Directions for this task :: According to the article on camels and the Silk Roads, how much weight can a camel carry on its back?

PRAGUE, August 22, 2009 -- Could the Silk Roads have existed without camels?
After all, for thousands of years before and during the Silk Roads the wheel also existed across all of Eurasia, and wagons were used to carry heavy goods for long distances
The Central Asian nomads, for example, commonly used wagons to transport their possession across the steppes and at times even put their yurts – their round, rigid tents – on wheels to transport them.
And at both the Eastern end of the Silk Roads in China and the Western end in the Middle East, the countryside was teeming with on- and off-road wheeled vehicles of all kinds, from horse drawn chariots to carts to wagons.
The answer to why, despite this, the Silk Roads became entirely camel-driven can be found in a fascinating book by historian Richard W. Bulliet. The book is ‘The Camel and the Wheel’ (1975).
Bulliet explains how the camel, which became a transport animal long after the horse, proved so efficient for moving cargo that it not only made the Silk Roads possible it also completely replaced the use of wagons across a vast swath of the Middle East, from central Turkey to North Africa.
Here is a Chinese scroll painting from 1280 by Liu Kuan-tao showing a camel caravan carrying carpets in the background of a scene of the Mongol emperor Kublai Khan hunting. For a close up: click here
What were a camel’s advantages over wheeled vehicles?
For one, a camel can match horse or ox-drawn wagons for load and speed. A camel can carry 300 to 500 pounds on its back and, walking at speed of two and-a-half miles an hour, travel 20 miles a day.
But where wagons are expensive to build and operate, a camel is relatively cost-free.
Its saddle requires little wood, which is a valuable commodity in arid parts of the world.
And unlike horses and oxen, camels don’t need special fodder or much water. They can eat desert plants and – when unburdened – go as much as two weeks without a drink of water. And when they do drink, they fill up fast, at the rate of 28 gallons in 10 minutes.

Records shown ::
Simulation summary

compound & space group & system & theory & separation of the neighboring niobium atoms pulled apart most when sheared to 0% strain [angstrom] & separation of the neighboring niobium atoms pulled apart most when sheared to 1.4% strain [angstrom] \\
\hline
Nb (columbium) & #229 & under (110)[1-11] shear, all other stress components relaxed & DFT (r2SCAN) & 2.861 & 2.881 \\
Simulation summary

* Hf₂NbAl in Cmcm, no. 63, -1% uniaxial strain along [001]: r²SCAN+SOC density of electronic states g(E) within roughly 0.2 eV on either side of the Fermi level 0.767 states/eV per atom
* Sc₃CoGa₃Ge₂ in P6̄2m, no. 189: DFT (r2SCAN) density of electronic states g(E) within roughly 0.2 eV on either side of the Fermi level 0.277 states/eV per atom
* TiAsSe₄ in P2/m, no. 10, on the lattice of TiAsS4: HSE06+D3(BJ) density of electronic states g(E) within roughly 0.2 eV on either side of the Fermi level 0.282 states/eV per atom
* LaIn₂ in P6/mmm, no. 191: hybrid DFT (HSE06) density of electronic states g(E) within roughly 0.2 eV on either side of the Fermi level 0.403 states/eV per atom, mean carrier speed at the Fermi energy 6.859 10⁵ m/s
* ScRhNiSn in F4̄3m, no. 216: BEEF-vdW density of electronic states g(E) within roughly 0.2 eV on either side of the Fermi level 0.717 states/eV per atom, mean carrier speed at the Fermi energy 4.209 10⁵ m/s
* La₂AuZnSi₂ in P6̄m2, no. 187: HSE12s density of electronic states g(E) within roughly 0.2 eV on either side of the Fermi level 0.665 states/eV per atom
* Ir₃Pt₂Ag in Cm, no. 8: GAM density of electronic states g(E) within roughly 0.2 eV on either side of the Fermi level 1.205 states/eV per atom
* MoNi2Ag in P4/mmm: DFT (LDA) density of electronic states g(E) within roughly 0.2 eV on either side of the Fermi level 0.697 states/eV per atom, mean carrier speed at the Fermi energy 4.264 10⁵ m/s
* Ta₂Nb₂C₅ in Cm, no. 8, +2.4% biaxial strain in the (001) plane, other dimensions held: DFT (r2SCAN) density of electronic states g(E) within roughly 0.2 eV on either side of the Fermi level 0.359 states/eV per atom, energy difference ΔE with respect to the unstrained lattice 26.19 meV per atom, mean in-plane stress σ∥ (positive = tensile) 13.69 GPa
* TaHf2P3 in Immm, at 3 GPa: PBEsol+SOC density of electronic states g(E) within roughly 0.2 eV on either side of the Fermi level 0.508 states/eV per atom
* La₂Bi₂In₂O in I4/mmm, no. 139: HISS density of electronic states g(E) within roughly 0.2 eV on either side of the Fermi level 0.469 states/eV per atom
* SnTe in P6₃/mmc, no. 194, started as NiAs type: DFT (PBEsol) density of electronic states g(E) within roughly 0.2 eV on either side of the Fermi level 0.199 states/eV per atom, mean carrier speed at the Fermi energy 6.666 10⁵ m/s
* Hf3S4Te2 in P3m1: v2-sregTM density of electronic states g(E) within roughly 0.2 eV on either side of the Fermi level 0.226 states/eV per atom
* Y2NBi in P4/nmm, +6.75% shear strain between [100] and [001]: rMS-RPBEl density of electronic states g(E) within roughly 0.2 eV on either side of the Fermi level 0.078 states/eV per atom
* Fe₃NiSi₄ in R3, no. 146, at 7.5 GPa: LAK density of electronic states g(E) within roughly 0.2 eV on either side of the Fermi level 0.280 states/eV per atom, spin polarization around the Fermi energy -57.60 %, largest on-site spin moment 0.804 μ_B
* Sb2O2Se in Immm, at 2 GPa: DFT (PBEsol) density of electronic states g(E) within roughly 0.2 eV on either side of the Fermi level 0.092 states/eV per atom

Simulation summary

r2SCAN+rVV10 predicts that BeAl2S4 in I-42m has a volume of 19.0 Å³ per atom. r2SCAN+D4 predicts that SiCH6Br2 in P-1 has a net magnetic moment of 0.00 μB per atom. an optimally tuned hybrid gives NaSi in P-43n a calculated band gap of 1.40 eV. r2SCAN+U predicts that monoclinic TiU2O6 in C2/c has a largest atomic moment of 1.68 μB, a magnetisation of 0.00 T and a lead of parallel spins over the best other order of -1 meV per magnetic atom.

Task: estimate the r²SCAN+rVV10 result for C$_{8}$H$_{6}$ClN$_{3}$O (P$\bar{1}$, No. 2).
Answer: electron band mass 3.90 m_0

Task: estimate the DFT (r2SCAN) result for ZnNiV (Pmmn, No. 59).
Answer: logarithmic derivative of the magnetic moment with respect to volume 8.69 and K 157 GPa

Q: What does DFT (r2SCAN) give for InTaRh$_{2}$ (I4/mmm, No. 139)?
A: The Rh 4d PDOS per atom integrated over occupied states is 8.3, the occupied Rh 4d band center relative to the Fermi level is -3.31 eV, the Ta 5d PDOS per atom integrated over occupied states is 3.7, the occupied Ta 5d band center relative to the Fermi level is -3.43 eV, the In 5s PDOS per atom integrated over occupied states is 1.1 and the occupied In 5s band center relative to the Fermi level is -7.32 eV.

Task: estimate the DFT (r2SCAN) result for HfZrN2 (P63/mmc).
Answer: 5d-projected local density of states at the Fermi level per eV per hafnium atom 0.070, 4d-projected local density of states at the Fermi level per eV per zirconium atom 0.12 and 2p-projected local density of states at the Fermi level per eV per nitrogen atom 0.022

Task: estimate the r²SCAN+rVV10 result for CHF2KO4S2 (P21/c).
Answer: bulk modulus B 22 GPa

Task: estimate the DFT (r2SCAN) result for MoLiNaO$_{4}$ (Cmcm, No. 63).
Answer: valence-band separation E$_{v1}$ − E$_{v2}$ 0.00 eV

Q: What does DFT (r2SCAN) give for PdCoZr$_{2}$ (C2/m, No. 12)?
A: The Bader partial charge averaged over Zr sites is 1.46 e, the Bader partial charge averaged over Co sites is -1.51 e and the Bader partial charge averaged over Pd sites is -1.42 e.

Q: What does r²SCAN+rVV10 give for Zr$_{2}$PdSe$_{6}$ (C2/m, No. 12)?
A: The intensity reflection coefficient at 450 nm is 32 %, the intensity reflection coefficient at 550 nm is 37 %, the intensity reflection coefficient at 633 nm is 34 % and the intensity reflection coefficient at 650 nm is 33 %.

Task: estimate the DFT (r2SCAN) result for Al$_{5}$Co$_{2}$Hf (I4/mmm, No. 139).
Answer: bulk modulus B 137 GPa

Task: estimate the DFT (r2SCAN) result for CaAu2Al (Pnma).
Answer: 3d-projected local density of states at the Fermi level per eV per calcium atom 0.30, 5d-projected local density of states at the Fermi level per eV per gold atom 0.056 and 3p-projected local density of states at the Fermi level per eV per aluminum atom 0.45

Task: estimate the r²SCAN+rVV10 result for ordered CdTe$_{0.75}$S$_{0.25}$ (Pmn2$_{1}$, No. 31).
Answer: electron effective mass along c 0.11 m_0, electron effective mass along the b axis 0.12 m_0 and electron effective mass along [100] 0.12 m_0

Task: estimate the r²SCAN+rVV10 result for C$_{14}$H$_{14}$N$_{4}$O$_{7}$ (P2$_{1}$, No. 4).
Answer: mean atomic volume 9.5 Å³/atom

Q: What does DFT (r2SCAN) give for PtFr$_{2}$H$_{6}$ (Fm$\bar{3}$m, No. 225)?
A: The E$_{f}$ is -0.44 eV atom⁻¹.

Q: What does DFT (r2SCAN) give for VBeNaS$_{3}$ (Cmcm, No. 63)?
A: The closest Be–S contact distance is 2.09 Å, the closest V–S contact distance is 2.43 Å and the closest Na–S contact distance is 2.88 Å.

Q: What does r²SCAN shifted to the HSE06 gap give for Sr7Ag2Al6F34 (C2/m)?
A: The long-wavelength index of refraction is 1.46, the ε$_{∞}$ is 2.13, the n at 589 nm is 1.47, the Δn (long-wavelength limit) is 0.003, the birefringence at 589 nm is 0.003 and the V$_{d}$ is 110.

Task: estimate the DFT (r2SCAN) result for PuULi$_{2}$N$_{4}$ (I$\bar{4}$m2, No. 119).
Answer: Pu spin moment magnitude (with SOC) 3.28 μ_B and total spin magnetization with SOC 3.81 μB per formula unit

Output for this task :: 300 to 500 pounds